Task brief:
Please list every person named in the message about Herb Jeffries at 100, including its header lines, giving each person once and in order of first appearance.

Given passage:
================================
[Dixielandjazz] Herb Jeffries at 100 - Palm Springs Desert Sun

Robert Ringwald rsr at ringwald.com
Wed Oct 9 22:23:02 PDT 2013


At 100, Age Is Just a Number for Jazz Legend Herb Jeffries
by Bruce Fessier
Palm Springs Desert Sun, September 24, 2013
One of Palm Springs' greatest legends, the Bronze Buckaroo, Herb
Jeffries, turns 100 years old today.
He and his wife, Savannah, just drove in from their home in
Wichita, Kan., Sunday, but they still didn't know where they
would celebrate his centennial. Cafe Aroma in Idyllwild, which
has a room named after Herb, wanted to throw a party for their
popular mountain resident, but Savannah is afraid it's too small
for such a festive occasion. So, if anyone has any ideas for a
venue, send them to
herb at herbjeffries.com
I attended Herb's 90th birthday party at the Racquet Club in
2001. Yeah, 2001. He discovered his birth certificate a few years
later and learned he was actually born in 1913. He had lied about
his age to play a nightclub in his native Detroit, where Louis
Armstrong heard him and recommended him for a major nightclub gig
in Chicago.
Herb eventually came to believe age was irrelevant, and he proved
it in his 80s. A friend who had heard him in the late 1930s said
his voice was better than it was when he was in his 20s.
"I don't have any reference to (age)," Jeffries said in 1999.
"We're subliminally brainwashed with that word 'old.' It's a good
commercial word for people who want to make money with it. I
don't believe in it."
Herb has two major claims to fame. He was the first singing
cowboy of color and he was Duke Ellington's male vocalist in the
1940 big band that is widely considered the greatest big band of
all time.
He made an even more significant impact in the early 1930s.
================================
Given entries:
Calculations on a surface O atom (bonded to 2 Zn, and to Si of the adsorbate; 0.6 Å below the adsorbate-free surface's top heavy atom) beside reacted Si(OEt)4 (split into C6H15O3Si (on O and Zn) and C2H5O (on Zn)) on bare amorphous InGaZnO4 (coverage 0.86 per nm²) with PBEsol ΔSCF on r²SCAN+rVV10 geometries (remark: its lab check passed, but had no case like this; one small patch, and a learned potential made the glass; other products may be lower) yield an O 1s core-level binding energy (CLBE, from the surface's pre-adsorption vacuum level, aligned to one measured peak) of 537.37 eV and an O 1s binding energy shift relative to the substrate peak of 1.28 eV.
================================
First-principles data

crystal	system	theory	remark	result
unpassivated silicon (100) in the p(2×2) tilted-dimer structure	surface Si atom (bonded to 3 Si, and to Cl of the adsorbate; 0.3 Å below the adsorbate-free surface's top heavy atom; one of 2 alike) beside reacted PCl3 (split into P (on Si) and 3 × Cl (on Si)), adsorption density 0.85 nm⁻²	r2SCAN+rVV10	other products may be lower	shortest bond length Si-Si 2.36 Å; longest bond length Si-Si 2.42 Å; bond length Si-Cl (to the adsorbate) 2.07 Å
================================
Completed exercise:
- Herb Jeffries
- Robert Ringwald
- Bruce Fessier
- Savannah
- Louis Armstrong
- Duke Ellington